The programme of cost cutting at Modern Times Group has helped boost its half-year profits, the company said this morning.
The pan-European free and pay TV company added that it has tweaked the price of its pay offerings and added more content, and the performance of its traditional businesses are allowing it to sink more into its digital operations.
“The increase in group profits reflected the cost saving initiatives that we have implemented, and was achieved despite the ongoing FX headwinds [currency exchange issues] and content cost inflation,” said MTG CEO and president Jørgen Madsen Lindemann (pictured).

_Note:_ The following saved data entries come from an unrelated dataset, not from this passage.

According to ML-r²SCAN, Y2PdAg (P4/mmm) has a ρ × λ (worst axis) of 11 ×10⁻¹⁶ Ω m².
CaInSbTe (space group R3m)
functional: ML-r2SCAN+rVV10 and r2SCAN
I$_{IR}$ of the strongest band: 436 km/mol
Task: estimate the ML-DFT-HSE06 result for a native calcium interstitial (Ca(i)) in trigonal Ca2SrS3 (space group P-3m1) (remark: further charges may be stable).
Answer: (+1/0) defect level above the top of the valence band 3.4 eV

Task: estimate the ML-r2SCAN with HSE06 band edges result for lead substituting for gallium (Pb(Ga)) in hexagonal gallium monoarsenide (space group P63mc) (remark: further charges may be stable).
Answer: (+1/0) defect level above the top of the valence band 0.8 eV

Q: What does ML-r2SCAN+rVV10 with HSE06 band edges give for strontium substituting for silver (Sr(Ag)) in tetragonal Ga2AgAsSe2 (space group I-4m2) (remark: further charges may be stable)?
A: The (+1/0) defect level above the top of the valence band is 0.9 eV.

Q: What does ML-DD-RSH-CAM give for fluorine substituting for sulfur (F(S)) in triclinic discandium trisulfide (space group P-1) (remark: further charges may be stable)?
A: The (+1/0) defect level above the top of the valence band is 2.6 eV.

Task: estimate the ML-DFT-HSE06 result for chlorine substituting for oxygen (Cl(O)) in orthorhombic strontium lutetium oxide (space group Pnma) (remark: further charges may be stable).
Answer: (+1/0) defect level above the top of the valence band 5.2 eV

Q: What does ML-r2SCAN with HSE06 band edges give for a phosphorus antisite on the magnesium site (P(Mg)) in wurtzite-derived Mg2PN3 (remark: further charges may be stable)?
A: The (+1/0) defect level above the top of the valence band is 3.2 eV.

Task: estimate the ML-DFT-HSE06 result for a native tellurium interstitial (Te(i)) in tetragonal silver indium ditelluride (space group I-42d) (remark: further charges may be stable).
Answer: (+1/0) defect level above the top of the valence band 0.2 eV

Q: What does ML-r2SCAN+rVV10 with HSE06 band edges give for a hydrogen-site vacancy (V(H)) in monoclinic C10H18FNO3 (space group P21) (remark: further charges may be stable)?
A: The (+1/0) defect level above the top of the valence band is 1.2 eV.

Task: estimate the ML-r2SCAN with HSE06 band edges result for a manganese antisite on the silver site (Mn(Ag)) in tetragonal MnAg2SiS4 (space group I-42m) (remark: further charges may be stable).
Answer: (+1/0) defect level above the top of the valence band 2.3 eV

Task: estimate the ML-r2SCAN with HSE06 band edges result for aluminum substituting for carbon (Al(C)) in orthorhombic LiB13C2 (space group Imma) (remark: further charges may be stable).
Answer: (+1/0) defect level above the top of the valence band 1.3 eV

Q: What does ML-DFT-HSE06 give for lanthanum substituting for barium (La(Ba)) in cubic barium metastannate (space group Pm-3m) (remark: further charges may be stable)?
A: The (+1/0) defect level above the top of the valence band is 2.5 eV.

Q: What does ML-DFT-HSE06 give for interstitial Zn in BaZn2O3 (space group R-3m) (remark: further charges may be stable)?
A: The (+1/0) defect level above the top of the valence band is 2.9 eV.

Task: estimate the ML-r2SCAN with HSE06 band edges result for a selenium antisite on the calcium site (Se(Ca)) in tetragonal MgCa3Se4 (space group P4/mmm) (remark: further charges may be stable).
Answer: (+1/0) defect level above the top of the valence band 0.7 eV

Q: What does ML-DFT-HSE06 give for a vanadium-site vacancy (v(V)) in orthorhombic ytterbium vanadate (space group Cmcm) (remark: further charges may be stable)?
A: The (+1/0) defect level above the top of the valence band is 1.8 eV.

Q: What does ML-DFT-HSE06 give for arsenic substituting for sulfur (As(S)) in monoclinic ordered Sc2Se0.5S2.5 (space group C2/m) (remark: further charges may be stable)?
A: The (+1/0) defect level above the top of the valence band is 0.5 eV.

Q: What does ML-r2SCAN+rVV10 with HSE06 band edges give for As vacancy in CsAs2S3 (space group Pmmn) (remark: further charges may be stable)?
A: The (+1/0) defect level above the top of the valence band is 0.9 eV.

Machine-learning estimates for possibly hypothetical materials:

La4Cr4P3N9 (Cmce, #64), Cr_P + P_Cr antisite pair, charge: 0 / ML-DFT (r2SCAN) / E_f (close antisite pair) 1.9 eV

| Formula | Space group | Case | Method | Remark | Result |
|---|---|---|---|---|---|
| HfZrRhCr | F-43m | - | ML-r2SCAN | - | λ × ρ_0 13 ×10⁻¹⁶ Ω m² |
| Au7Re5 | C2/m | - | ML-r2SCAN | - | reflectance at a wavelength of 650 nm 62 % |
| KFeH4As4O14 | P-1 | - | ML-HSE06 | - | n_max − n_min 0.06 |
| CaSc3Mg8 | R3m | - | ML-r2SCAN | - | best-axis ρλ 15 ×10⁻¹⁶ Ω m² |
| BaRaSr10S12 | C2/c | at 300 K | ML-r2SCAN+rVV10 | - | κ_L at 100 nm grain size 2.7 W/mK |
| tetragonal molybdenum dioxide (100)/orthorhombic phosphorus (010) | - | - | ML-r2SCAN+rVV10 with HSE06 band edges | this method failed a lab check | barrier height Φ_Bp -0.2 eV |
| I-42m Zr3GeO8(001) on R-3m KErTe2(0001) | - | - | ML-r2SCAN+rVV10 with HSE06 band edges | 4f levels left out | conduction band offset of the film with respect to the substrate -1.4 eV |
| Ag2PdGa2 | P4/mbm | - | ML-r2SCAN | - | ε_2 at 2 eV excluding the intraband (Drude) term 24 |
| Ni5Zn2Sn | I4/mmm | - | ML-r2SCAN | - | ε_2 at 1 eV excluding the intraband (Drude) term 39 |
| Pt3CrS6 | R-3 | - | ML-r2SCAN | - | atomization energy per atom 4.4 eV atom⁻¹ |
| Ta2VSi6 | R3m | - | ML-r2SCAN | - | imaginary permittivity ε″ at 633 nm 20 |
| Ba2ScPO6 | Fm-3m | at a temperature of 300 K | ML-r2SCAN | - | κ_L at 100 nm grain size 6 W/mK |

“The performance of our traditional businesses enables us to invest into the growth of our digital products and services that are proving so popular with consumers. We have adjusted prices as we have added even more content to our Viasat and Viaplay offerings, and Viaplay delivered another high growth sales quarter.”
In on-demand, MTG is commissioning more original content for its Viaplay service and is about to roll out a free streaming product, Viafree, in Scandinavia.
it has offloaded the CTC operation in Russia and pulled out of the CIS region, which is beset with regulatory challenges. It is also selling its free TV operations in Ghana and Tanzania.
The divestments come against a background of wider cost-cutting and head count reductions as MTG seeks to refocus on digital.
Looking ahead Lindemann said he expects revenues to increase in the next quarter but profit to be down as the increased cost of renewed sports rights kicks in.
Sweden-listed MTG recorded half yearly revenues of SEK8.15 billion (US$947.5 million) compared with SEK7.85 billion a year earlier. Profit for the first half of 2016 was SEK448 million against SEK524 million in the same period in 2015.